Colorado tax evader pleads guilty to fleeing to avoid serving five-year prison sentence

 

Date: June 19, 2020

Contact: newsroom@ci.irs.gov

A Colorado tax defier pleaded guilty yesterday to failing to surrender to serve his prison sentence for tax evasion and illegal possession of a firearm.

Birk was convicted by a jury in July 2019 of tax evasion. According to court documents and evidence presented at trial, Birk founded a sole proprietorship, Tarryall River Log Homes LLC, which sold and built log homes. Although the company was profitable, Birk did not voluntarily pay federal taxes on its income. When the Internal Revenue Service (IRS) began collection efforts, Birk hired a tax firm to prepare eight years' worth of delinquent tax returns, but concealed from the firm $400,000 of retirement distributions. Even after filing returns, Birk still did not pay what the returns acknowledged he owed in taxes. Instead, he sent the IRS threatening correspondence and sought to impede its efforts to seize money from his bank accounts. He did not file returns or make any tax payments for 2006 through 2018.

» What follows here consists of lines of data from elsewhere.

Computed values

MACE-MPA-0 (machine-learned potential) gives orthorhombic SrRuO3 a volume of 13 Å³/atom. Experiment gives it a volume of 12.08 Å³/atom (diffraction).
PET-OMat-S (machine-learned potential) gives Mn2N (Pnnm) (remark: without LO-TO splitting) a highest zone-center phonon frequency of 524 cm-1.
GGA-PBEsol predicts that tetragonal SrCrPO2 (P4/mmm, no. 123) (at 4 GPa) has a density of states within about 0.2 eV of the Fermi level of 0.600 states/eV per atom.
GGA-PBEsol gives monoclinic Ta2O5 (C2/m, no. 12) (+0.8% uniaxial strain along [001]) a theoretical smallest direct gap of 3.309 eV. In the lab, unstrained Ta2O5 (Amm2) shows a band gap of 4.0 eV (powder, diffuse reflectance).
GGA-PBEsol predicts that cubic TaPt3 (Pm-3m, no. 221) has a density of states within about 0.2 eV of the Fermi level of 1.254 states/eV per atom and a mean Fermi velocity of 2.575 10⁵ m/s.
DD-r2SCANH+SOC predicts that monoclinic ordered Cs0.5Rb0.5KPtTe2 (C2, no. 5) has a theoretical band gap of 1.9 eV.
WC predicts that orthorhombic MoPd2 (Immm, no. 71) (remark: doubtful: it includes the strain energy of another functional's geometry) has a formation energy of -0.1 eV/atom.
r²SCAN gives Zr4Ni7Ge6 (Im-3m) a volume of 14 Å³/atom.
MVS predicts that TaGe (Immm) has a density of states within about 0.2 eV of the Fermi level of 0.198 states/eV per atom and a mean Fermi velocity of 4.602 10⁵ m/s.
GGA-PBEsol predicts that monoclinic Ru2Co3Ni (Pm, no. 6) (at 4.5 GPa) has a density of states within about 0.4 eV of the Fermi level of 1.277 states/eV per atom, a spin polarisation near the Fermi level of -10.25 % and a largest spin moment on one atom of 1.584 μB.
GGA-PBEsol predicts that tetragonal Na2BaSiSe4 (I-42m, no. 121) has a lowest optical phonon at the zone centre (negative if imaginary) of 58.23 cm⁻¹, a mean electronic relative permittivity of 5.120, a long-wavelength refractive index (mean over directions) of 2.263 and a birefringence (extraordinary less ordinary index) of 0.064.
HSEsol predicts that SiP2 (Pa-3) (on the lattice of GeP2) has a density of states within about 0.4 eV of the Fermi level of 0.107 states/eV per atom.
optB88-vdW gives ZrPdAuPb (F-43m) a volume of 20 Å³/atom.
rVV10 predicts that monoclinic C5FeO5 (C2/c, no. 15) (+2.4% biaxial strain in the (100) plane, other dimensions held) (remark: doubtful) has a hole mass (harmonic mean over directions) of 6.486 m_e.
HSE gives tetragonal HgPb4S3Se2 (I4/mmm, no. 139) a theoretical band gap of 1.0 eV.
MACE-MPA-0 (machine-learned potential) gives NbWRuCu5 (Pmm2) a volume of 14 Å³/atom.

Within r²SCAN+rVV10, C4H11Br2N in Pnma, No. 62 is found to have an electron DOS effective mass of 4.5 m₀, a conduction band effective density of states Nc at 300 K of 2.4e+20 per cm³, a spacing of the two lowest CBs of 0.00 eV, a mh of 10 m₀, a valence band DOS mass of 9.5 m₀ and an effective density of states at the valence band edge at 300 K of 7.4e+20 per cm³.
Within r²SCAN+rVV10 shifted to the HSE06 gap, C9H10O2 in P21, No. 4 is found to have a static index of refraction (electronic only) of 1.71, an optical dielectric constant of 2.92, a n at 589 nm of 1.74, a Δn (long-wavelength limit) of 0.177, a 589 nm birefringence of 0.200 and a constringence of 29.
Within r²SCAN, DyCu2Si2 in I4/mmm, No. 139 is found to have a mean interband ε″ (800–2500 nm) of 18.
Within r²SCAN shifted to the HSE06 gap, Na2Si2S5 in Cmcm, No. 63 is found to have a n (E ∥ a, λ = 589 nm) of 2.12, a n (E ∥ b, λ = 589 nm) of 2.10 and a refractive index n in the crystallographic c direction at λ = 589 nm of 2.09.
HfV6P4 in P-6m2 was studied in r²SCAN, where its fractional change in magnetic moment per fractional change in volume equals 6.35 and its bulk modulus (K) equals 184 GPa.
LiMn2O2(PO4)2 in P1, No. 1 was studied in r²SCAN+U shifted to the HSE06 gap, where its theoretical excess of the optical onset over the energy gap equals 0.06 eV, its direct absorption onset at α = 10 μm⁻¹ equals 2.69 eV, its optical absorption coefficient for vertical transitions at a wavelength of 589 nm equals 0.00 per μm and its η_max of an ideal 0.5 μm thick solar cell (direct transitions only) equals 8.9 %.
La3NiAl2O9 in P-3m1, No. 164 was studied in r²SCAN+U, where its width of the hyperbolic frequency range equals 0.31 eV and its mean interband ε″ (800–2500 nm) equals 2.6.
Within r²SCAN, Sr3Au4Zn2 in C2/m is found to have an Au–Zn nearest-neighbor distance of 2.61 Å and a Sr–Au nearest-neighbor distance of 3.18 Å.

Computed values

According to LAK, CuGa₂Pd₃ (#123) has a cell volume per atom of 14.9 Å³ per atom. At the DFT (PBEsol) level, ordered Ti₂Mo₀.₅W₀.₅C₂ (#6) (-0.75% biaxial strain in the (001) plane) shows a density of states N(E) averaged over approximately EF ± 0.2 eV of 0.348 states/eV per atom, a strain-induced change in total energy of 1.901 meV per atom and an average in-plane stress (σxx + σyy)/2 (tensile > 0) of -3.743 GPa. According to DFT (PBEsol), H₄PtSr₂ (#139) has a θD from the mean sound velocity of 283.1 K. At the DFT (r2SCAN) level, WNi3 (R-3m) shows a density ρ of 12.69 g/cm^3, an average nearest-neighbor distance ⟨dNN⟩ of 2.553 Å and an average distance d_avg from W to the 12 nearest atoms of 2.554 Å. At the DFT (PBEsol) level, Cu3Ni2 (C2/m) (on the lattice of Mo3Ni2) shows a computed energy band gap of 0.00 eV. At the MACE-MPA-0 (machine-learned potential) level, Li2Lu2STe3 (C2) shows a bulk modulus B of 21 GPa. At the DFT (r2SCAN) level, ordered In₀.₅Al₀.₅P (#115) (+0.5% biaxial strain in the (110) plane) shows a strain along the (110) plane normal of -0.517 %. According to r2SCAN+rVV10, Cr₂O₈W (#164) (remark: doubtful) has a formation energy from the elements of -1.94 eV atom⁻¹. According to PET-OMAD-S (machine-learned potential), AuCuPd₈ (#65) has a formation energy from the elements of -0.04 eV atom⁻¹. According to hybrid DFT (HSE06), InIr₂W (#123) has a C13 of 170.3 GPa, a C33 of 384.3 GPa, a C44 of 109.3 GPa, a Poisson's ratio νH in the Hill approximation of 0.292, an isotropic aggregate VP of 4.832 km s⁻¹ and a vt (polycrystal) of 2.619 km s⁻¹. At the r2SCAN+rVV10 level, AlSeSi (#166) shows a cell volume per atom of 23.4 Å³ per atom. At the r2SCAN-L level, GaMnPt₂ (#123) (remark: not the ground state) shows a magnetic moment of 1.05 Bohr magnetons per atom.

Based on this conduct, on Oct. 30, 2019, U.S. District Judge Robert E. Blackburn sentenced Birk to 60 months in prison, to serve three years of supervised release, and to pay restitution to the IRS in the amount of $1,858,826.

According to court documents and statements made in court, Birk was ordered to report to prison in November 2019 to serve his sentence. Instead, he fled Colorado with a fully automatic assault rifle, two pistols, over a dozen loaded magazines, hundreds of additional rounds of ammunition, ballistic helmets, ballistic vests, and gas masks. Birk remained a fugitive until he was caught and arrested in Florida in January 2020 and has been in custody ever since.

Judge Blackburn scheduled sentencing for Sept. 10, 2020. At sentencing, Birk faces a maximum sentence of five years' imprisonment for his failure to appear, and ten years' imprisonment for possession of a firearm after being convicted of a felony, in addition to the 60-month term of imprisonment previously imposed.

IRS special agents and United States Marshall Service conducted the investigation. Department of Justice Trial Attorneys Elizabeth C. Hadden and Christopher Magnani are prosecuting the case.